The girls competed for prizes as rainbows and snowflakes and the "Star of the Night." The boys dressed as the village blacksmith or Buffalo Bill, whose Wild West show was all the rage at the time. 

Many people did their courting at the rink, Wood said. She remembered P.E.I. Premier Walter Lea, a well-known, very progressive farmer who once had the best Holstein herd in Canada, skating there with his girlfriend, whom he later married.

"There was a lot of romances made during the skating days,"  she said.  

'Love's young dream'

The book The History of Victoria devotes eight pages to the rink and the years of the great Victoria Union hockey teams. 

Main Street in Victoria, P.E.I., has not changed all that much in 100 years. Wright's store, seen here in the foreground of this postcard, is now Island Chocolates. (Dutch Thompson)

Victoria boasted six rinks altogether, the last one with a covered roof and one of the biggest ice surfaces in the Maritimes — and plenty of atmosphere. 

The History of Victoria said "The rink was an ideal setting for love's young dream and sentiment flourished under the soft lights of the old kerosene [lamps]." 

Kay eventually married Harold Boyd Wood, known by all as H.B. He ran the rink for 15 years in the 1940s and '50s. 

The Woods' big barn, just up the road from the rink, would be filled with the horses and sleighs of couples out skating to the big band music of Glenn Miller or Tommy Dorsey and his orchestra. 

Wood said couples would take a slow ride home snuggled under a thick buffalo hide lined with wool, with their feet resting on a brick warmed in the oven.

"It was fun going for a sleigh ride on a nice moonlit night with a buffalo and a good-looking boyfriend!" she said with a giggle.

'Fell in love with the car'

"My husband saw me at a picnic and he said 'she's the girl for me!' like the song. I was only 15 or 16." 

How did you let a girl know you were sweet on her in the bygone days? Perhaps you gave her a ride on a freight cart, as Colin Love did with Daisy Turner in rural P.E.I. back in 1908. (PARO)

Kay taught school on P.E.I., then went to Rhode Island and was accepted to nursing school. Her parents became sick and asked her to come home, she said, so she did. H.B. courted her and convinced her not to go back to school. 

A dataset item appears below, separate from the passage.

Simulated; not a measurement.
{"formula": "LaF3", "space_group": "P-3c1", "property": "infrared spectrum", "method": {"name": "r²SCAN, from the harmonic vibrations at Γ and the Born charges", "program": "dft", "known_error": "In our tests of r²SCAN on 200 measured infrared and Raman lines of 41 crystals, half of the frequencies were within 1.6% and nine in ten within 7%, soft ones worst, but no intensity was compared with a measurement."}, "notes": ["By symmetry, the optical modes are 5A1g + 12Eg, seen in Raman spectra alone; 6A2u + 11Eu, seen in infrared spectra alone; and 5A1u + 7A2g, seen in neither.", "The lines are at their harmonic, transverse frequencies. Stability away from Γ wasn't calculated. Intensities are areas, averaged over directions and for a mole of the formula as it's written. A relative one has the largest as 100, and is null where symmetry forbids the line. Brackets give the direction of the field that is absorbed. Only the main shares of the kinetic energy are given. A line with no motion named may still stretch bonds.", "The remaining notes are on the crystal's structure and ground state.", "The gap of a halide in r²SCAN is typically 25 to 35% too narrow, by our tests."], "caution": "Some of these results are doubtful; see the notes after them.", "values": {"infrared_active_lines": 17, "strongest_line_cm-1": 159, "its_intensity_km_per_mol": 271, "total_intensity_km_per_mol": 1316, "highest_polar_longitudinal_frequency_cm-1": 452, "lines": [{"frequency_cm-1": 20, "symmetry": "A2g", "relative_intensity": null, "raman_active": false, "kinetic_energy": "F 86%"}, {"frequency_cm-1": 24, "symmetry": "A2u (∥ c)", "relative_intensity": 0, "raman_active": false, "kinetic_energy": "F 89%"}, {"frequency_cm-1": 75, "symmetry": "Eg", "relative_intensity": null, "raman_active": true, "kinetic_energy": "La 91%"}, {"frequency_cm-1": 89, "symmetry": "A1u", "relative_intensity": null, "raman_active": false, "kinetic_energy": "F 80%, La 20%"}, {"frequency_cm-1": 97, "symmetry": "Eu (⊥ c)", "relative_intensity": 21, "raman_active": false, "kinetic_energy": "La 67%, F 33%"}, {"frequency_cm-1": 108, "symmetry": "Eg", "relative_intensity": null, "raman_active": true, "kinetic_energy": "La 77%, F 23%"}, {"frequency_cm-1": 117, "symmetry": "A1g", "relative_intensity": null, "raman_active": true, "kinetic_energy": "F 53%, La 47%"}, {"frequency_cm-1": 126, "symmetry": "Eu (⊥ c)", "relative_intensity": 5, "raman_active": false, "kinetic_energy": "La 56%, F 44%"}, {"frequency_cm-1": 133, "symmetry": "A2g", "relative_intensity": null, "raman_active": false, "kinetic_energy": "F 76%, La 24%"}, {"frequency_cm-1": 140, "symmetry": "Eg", "relative_intensity": null, "raman_active": true, "kinetic_energy": "La 61%, F 39%"}, {"frequency_cm-1": 158, "symmetry": "Eg", "relative_intensity": null, "raman_active": true, "kinetic_energy": "F 66%, La 34%"}, {"frequency_cm-1": 159, "symmetry": "Eu (⊥ c)", "relative_intensity": 100, "raman_active": false, "kinetic_energy": "F 52%, La 48%"}, {"frequency_cm-1": 160, "symmetry": "A2u (∥ c)", "relative_intensity": 45, "raman_active": false, "kinetic_energy": "F 58%, La 42%"}, {"frequency_cm-1": 167, "symmetry": "A1u", "relative_intensity": null, "raman_active": false, "kinetic_energy": "La 78%, F 22%"}, {"frequency_cm-1": 177, "symmetry": "A2g", "relative_intensity": null, "raman_active": false, "kinetic_energy": "La 79%, F 21%"}, {"frequency_cm-1": 187, "symmetry": "Eu (⊥ c)", "relative_intensity": 7, "raman_active": false, "kinetic_energy": "F 76%, La 24%"}, {"frequency_cm-1": 188, "symmetry": "A2u (∥ c)", "relative_intensity": 59, "raman_active": false, "kinetic_energy": "F 62%, La 38%"}, {"frequency_cm-1": 195, "symmetry": "Eg", "relative_intensity": null, "raman_active": true, "kinetic_energy": "F 83%, La 17%"}, {"frequency_cm-1": 197, "symmetry": "A2g", "relative_intensity": null, "raman_active": false, "kinetic_energy": "F 61%, La 39%"}, {"frequency_cm-1": 198, "symmetry": "Eu (⊥ c)", "relative_intensity": 68, "raman_active": false, "kinetic_energy": "F 93%", "motion": "stretches La–F"}, {"frequency_cm-1": 201, "symmetry": "A1g", "relative_intensity": null, "raman_active": true, "kinetic_energy": "F 52%, La 48%"}, {"frequency_cm-1": 215, "symmetry": "Eg", "relative_intensity": null, "raman_active": true, "kinetic_energy": "F 96%"}, {"frequency_cm-1": 216, "symmetry": "A1u", "relative_intensity": null, "raman_active": false, "kinetic_energy": "F 98%"}, {"frequency_cm-1": 219, "symmetry": "A2u (∥ c)", "relative_intensity": 0, "raman_active": false, "kinetic_energy": "F 83%, La 17%"}, {"frequency_cm-1": 224, "symmetry": "A1g", "relative_intensity": null, "raman_active": true, "kinetic_energy": "F 99%"}, {"frequency_cm-1": 234, "symmetry": "Eu (⊥ c)", "relative_intensity": 55, "raman_active": false, "kinetic_energy": "F 84%, La 16%", "motion": "stretches La–F"}, {"frequency_cm-1": 259, "symmetry": "Eu (⊥ c)", "relative_intensity": 8, "raman_active": false, "kinetic_energy": "F 95%", "motion": "stretches La–F"}, {"frequency_cm-1": 264, "symmetry": "A2u (∥ c)", "relative_intensity": 31, "raman_active": false, "kinetic_energy": "F 87%"}, {"frequency_cm-1": 266, "symmetry": "A2g", "relative_intensity": null, "raman_active": false, "kinetic_energy": "F 65%, La 35%"}, {"frequency_cm-1": 284, "symmetry": "Eg", "relative_intensity": null, "raman_active": true, "kinetic_energy": "F 90%", "motion": "stretches La–F"}, {"frequency_cm-1": 289, "symmetry": "Eg", "relative_intensity": null, "raman_active": true, "kinetic_energy": "F 98%", "motion": "stretches La–F"}, {"frequency_cm-1": 289, "symmetry": "A2g", "relative_intensity": null, "raman_active": false, "kinetic_energy": "F 95%", "motion": "stretches La–F"}, {"frequency_cm-1": 295, "symmetry": "A1g", "relative_intensity": null, "raman_active": true, "kinetic_energy": "F 96%"}, {"frequency_cm-1": 301, "symmetry": "Eg", "relative_intensity": null, "raman_active": true, "kinetic_energy": "F 98%", "motion": "stretches La–F"}, {"frequency_cm-1": 304, "symmetry": "Eu (⊥ c)", "relative_intensity": 0, "raman_active": false, "kinetic_energy": "F 98%", "motion": "stretches La–F"}, {"frequency_cm-1": 304, "symmetry": "A2u (∥ c)", "relative_intensity": 29, "raman_active": false, "kinetic_energy": "F 91%"}, {"frequency_cm-1": 321, "symmetry": "A2g", "relative_intensity": null, "raman_active": false, "kinetic_energy": "F 95%"}, {"frequency_cm-1": 322, "symmetry": "A1u", "relative_intensity": null, "raman_active": false, "kinetic_energy": "F 100%"}, {"frequency_cm-1": 338, "symmetry": "Eu (⊥ c)", "relative_intensity": 50, "raman_active": false, "kinetic_energy": "F 98%", "motion": "stretches La–F"}, {"frequency_cm-1": 352, "symmetry": "Eg", "relative_intensity": null, "raman_active": true, "kinetic_energy": "F 99%", "motion": "stretches La–F"}, {"frequency_cm-1": 353, "symmetry": "Eu (⊥ c)", "relative_intensity": 6, "raman_active": false, "kinetic_energy": "F 100%", "motion": "stretches La–F"}, {"frequency_cm-1": 355, "symmetry": "Eg", "relative_intensity": null, "raman_active": true, "kinetic_energy": "F 99%", "motion": "stretches La–F"}, {"frequency_cm-1": 376, "symmetry": "A1g", "relative_intensity": null, "raman_active": true, "kinetic_energy": "F 100%", "motion": "stretches La–F"}, {"frequency_cm-1": 422, "symmetry": "Eu (⊥ c)", "relative_intensity": 0, "raman_active": false, "kinetic_energy": "F 100%", "motion": "stretches La–F"}, {"frequency_cm-1": 432, "symmetry": "A1u", "relative_intensity": null, "raman_active": false, "kinetic_energy": "F 100%", "motion": "stretches La–F"}, {"frequency_cm-1": 435, "symmetry": "Eg", "relative_intensity": null, "raman_active": true, "kinetic_energy": "F 100%", "motion": "stretches La–F"}]}, "structure": {"cell": {"a": 7.184, "c": 7.35}, "sites": [["La", "6f", 0.3419, 0, 0.25], ["F", "2a", 0, 0, 0.25], ["F", "4d", "1/3", "2/3", 0.1828], ["F", "12g", 0.0562, 0.3678, 0.9187]], "relaxed_in": "r²SCAN", "starting_structure": "a measured one from the Crystallography Open Database"}, "ground_state": {"method": "r²SCAN", "program": "dft", "energy_above_hull_meV_per_atom": 0, "magnetic_order": "none"}, "notes_on_the_results": {"notes": ["The Born charges, as means over directions and each element's atoms, are 4.15 for La and −1.38 for F.", "The lowest vibration at Γ, at 20 cm⁻¹, is too near zero to tell whether the crystal would distort."]}, "run_times": {"this_property": ["r²SCAN DFPT Γ-point phonons, permittivity and Born charges with their ground state (24 atoms, 36 k-points, 36-point k-mesh for the density and further k-points of its own for the field's response): 50 s on 16 vCPUs (AMD EPYC)."]}}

H.B. had his own car, a Star, one of the only boys in the area who had one, which Kay said was "exciting."  

"He often said he didn't know whether I fell in love with the car or with him," she said. 

Kay and H.B. married on Sept. 27, 1927, and were happily married for 60 years, making a dynamic couple. 

After H.B.'s death, Kay wrote for the Journal Pioneer newspaper and for years ran their bed and breakfast, called Dunrovin Tourist Home and Cottages. Some families from the U.S. would stay every year — one family stayed 47 years in a row.